## PROBLEM
According to the station wagon article, which vehicle type took over in the '80s and '90s as the predominant form of family travel?

The station wagon boom was hardly exclusive to America. As other countries’ economies recovered in the post-war years, their own automakers saw value in more spacious family cars. European families, who often owned just one vehicle, saw wagons as a smart choice for all-around use in the 1970s. Taking up no more space than a comparable sedan, the wagon offered maximum utility in Europe’s more compact settings.

But as the masses took the station wagon at face value, certain enthusiasts saw value in its wolf-in-sheep’s-clothing appearance. It wasn’t long before muscle-car drivetrains started finding their way under the hoods of those wood-clad workaday wonders. Sleeper cars had been around at least since the moonshine runners of the Prohibition Era, but the advent of the power wagon took the game to a whole new level.

A Ford Country Squire station wagon
Ford’s Country Squire station wagon has international appeal as seen here in Australia

It’s easy to find favor with the crowd by driving a Z/28 or Mustang GT 350. But it takes a different kind of swagger to roll into a cruise night in a Vista Cruiser. Whether it’s hot rodded or not, showing up in an American station wagon always makes you a bit of a lone wolf. Not everyone is cut out for it, and that’s the point in the first place.

In import circles, however, station wagons are often treated with a higher degree of respect. They’re far rarer, for one thing, at least stateside. And in many cases, they’re considerably more prestigious than their sedan counterparts, especially those from Germany’s top carmakers. Hell, Volvo took their wagons to the racetrack and cleaned house. What they lacked in square acreage compared to their Yank Tank counterparts they made up for with luxurious accommodations and athletic performance.

Classic Mercedes 123 station wagon
Mercedes-Benz 300TD, the archetypal German station wagon, as seen at Carlisle Import Nationals

The ’80 and ‘90s s saw minivans take over as the predominant form of family travel, followed by SUVs for the next couple decades. Today there are but a handful of true wagons still for sale on dealer lots, supplanted by crossover utilities. Like Route 66 and so many other institutions of American motoring, the glory days of the station wagon are all but a memory.

But for some of us, those days never ended. Whether you appreciate their everyday practicality, their unbeatable utility, or their stealth personality, station wagons are and always will be the ultimate underdog car. And that’s alright by me.

BMW 5-series wagon
The author’s former station wagon, ready to attack the Autobahn

2 Comments

  1. I still own and love my 1959 Rambler Cross Country Station Wagon after 52 years. It is red and white similar to the 1960 in that photo.

  2. Funny you should show a 1960 Rambler Cross Country Wagon. Ours was Blue, with White top and those huge tailights and we looked sooo patriotic. In-line 6 with the push button automatic, we traveled from Socal to Connecticut when you could sleep in the back (the seats folded flat and made an area big enough for my 2 sisters and me) and of course, no seat belts while back there. My dad put ones in while we were seated.
    Going across the desert, we had the canvas “desert cooler” bag hanging in front of the radiator, and wing-windows blasting us with hot air. We usually tried to hit it early, find shade in midday and then well past dark. I was 5, and my sisters 4 and 3!
    Then next trip was in a self-converted 65 Econoline Super Van, fully synced 3 on the tree, 240 in-line six and dealer installed air…. of course, you could not run it if too hot. Went to Expo 67 in Montreal, down the Eastern Seaboard and back…. 9000 miles with the five of us.
    The ol’ Rambler was sold to a neighbor kid in 1972 for $60 after my mom got used to the Chevy Kingswood Wagon with the 402 V-8, but still cranky windows… but ice-cold air…. weird 3rd row seats though, and tailgate slid under the back, window into the roof.
    I still own the Supervan…. 317k miles and nearly all original paint…. my dad sold it to me for a dollar with 148k miles saying “I don’t know how long it will last you” that was 1976.

## DATA FOR REVIEW
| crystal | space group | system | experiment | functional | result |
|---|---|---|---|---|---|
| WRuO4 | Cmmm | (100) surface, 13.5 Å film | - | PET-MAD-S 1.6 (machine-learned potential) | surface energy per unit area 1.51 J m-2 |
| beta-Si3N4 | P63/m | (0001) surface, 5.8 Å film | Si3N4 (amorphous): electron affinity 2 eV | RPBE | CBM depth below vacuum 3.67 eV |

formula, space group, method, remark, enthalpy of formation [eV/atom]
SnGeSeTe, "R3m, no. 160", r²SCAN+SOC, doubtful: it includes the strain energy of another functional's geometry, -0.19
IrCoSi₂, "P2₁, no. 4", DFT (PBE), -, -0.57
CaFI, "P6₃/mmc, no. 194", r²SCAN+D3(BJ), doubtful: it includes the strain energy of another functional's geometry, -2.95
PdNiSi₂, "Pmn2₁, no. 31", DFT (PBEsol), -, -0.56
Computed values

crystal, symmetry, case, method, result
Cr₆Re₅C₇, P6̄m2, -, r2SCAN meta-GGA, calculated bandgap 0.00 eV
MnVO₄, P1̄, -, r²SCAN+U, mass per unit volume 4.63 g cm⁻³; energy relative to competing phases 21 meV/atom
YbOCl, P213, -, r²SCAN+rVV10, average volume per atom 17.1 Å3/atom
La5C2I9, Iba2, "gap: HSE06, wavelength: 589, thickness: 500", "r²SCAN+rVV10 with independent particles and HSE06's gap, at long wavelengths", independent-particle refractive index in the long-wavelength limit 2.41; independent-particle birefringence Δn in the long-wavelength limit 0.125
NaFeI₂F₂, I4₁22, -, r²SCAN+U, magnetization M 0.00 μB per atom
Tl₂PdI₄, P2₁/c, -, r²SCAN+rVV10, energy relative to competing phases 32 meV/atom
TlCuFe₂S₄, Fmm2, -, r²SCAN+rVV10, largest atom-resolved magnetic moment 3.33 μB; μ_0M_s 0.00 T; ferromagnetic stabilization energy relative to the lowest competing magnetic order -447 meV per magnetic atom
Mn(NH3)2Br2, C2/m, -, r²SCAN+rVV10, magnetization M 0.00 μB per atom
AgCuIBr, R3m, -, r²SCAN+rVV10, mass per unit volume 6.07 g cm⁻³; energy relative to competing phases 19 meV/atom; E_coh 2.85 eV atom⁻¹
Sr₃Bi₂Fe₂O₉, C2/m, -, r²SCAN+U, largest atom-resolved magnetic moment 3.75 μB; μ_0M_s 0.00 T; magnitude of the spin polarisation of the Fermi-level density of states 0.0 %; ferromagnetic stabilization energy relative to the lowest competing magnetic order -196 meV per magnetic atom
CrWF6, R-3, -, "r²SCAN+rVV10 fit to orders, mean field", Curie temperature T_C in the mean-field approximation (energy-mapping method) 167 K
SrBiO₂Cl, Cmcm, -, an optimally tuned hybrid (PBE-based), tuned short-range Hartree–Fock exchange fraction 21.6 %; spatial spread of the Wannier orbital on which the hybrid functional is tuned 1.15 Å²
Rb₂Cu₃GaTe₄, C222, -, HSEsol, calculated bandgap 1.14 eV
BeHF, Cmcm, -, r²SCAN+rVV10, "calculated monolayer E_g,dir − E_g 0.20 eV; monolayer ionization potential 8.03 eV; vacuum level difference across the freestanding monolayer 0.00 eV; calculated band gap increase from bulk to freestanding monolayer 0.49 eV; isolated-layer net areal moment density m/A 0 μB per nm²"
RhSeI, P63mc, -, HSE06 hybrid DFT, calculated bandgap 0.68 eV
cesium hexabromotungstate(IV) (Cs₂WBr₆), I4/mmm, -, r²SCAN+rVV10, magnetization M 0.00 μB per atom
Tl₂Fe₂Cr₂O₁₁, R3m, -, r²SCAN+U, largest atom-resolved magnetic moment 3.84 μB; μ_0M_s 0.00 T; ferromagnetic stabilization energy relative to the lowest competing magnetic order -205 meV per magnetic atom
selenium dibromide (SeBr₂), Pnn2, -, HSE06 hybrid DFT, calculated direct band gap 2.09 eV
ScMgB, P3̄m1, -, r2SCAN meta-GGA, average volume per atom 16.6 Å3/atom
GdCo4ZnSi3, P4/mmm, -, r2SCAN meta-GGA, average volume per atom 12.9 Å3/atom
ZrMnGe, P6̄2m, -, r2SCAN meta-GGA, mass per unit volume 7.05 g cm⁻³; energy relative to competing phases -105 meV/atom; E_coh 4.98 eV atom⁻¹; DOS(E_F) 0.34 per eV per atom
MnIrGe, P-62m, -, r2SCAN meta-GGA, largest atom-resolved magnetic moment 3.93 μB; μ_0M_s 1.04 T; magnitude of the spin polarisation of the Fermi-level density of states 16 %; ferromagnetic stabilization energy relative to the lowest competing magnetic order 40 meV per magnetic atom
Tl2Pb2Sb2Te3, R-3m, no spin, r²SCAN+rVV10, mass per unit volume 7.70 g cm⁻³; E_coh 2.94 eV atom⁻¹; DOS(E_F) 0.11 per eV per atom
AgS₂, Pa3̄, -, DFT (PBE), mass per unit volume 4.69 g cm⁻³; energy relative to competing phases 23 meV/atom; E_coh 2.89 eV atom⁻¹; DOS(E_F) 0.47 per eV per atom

## RESPONSE TO THE EXERCISE
Minivans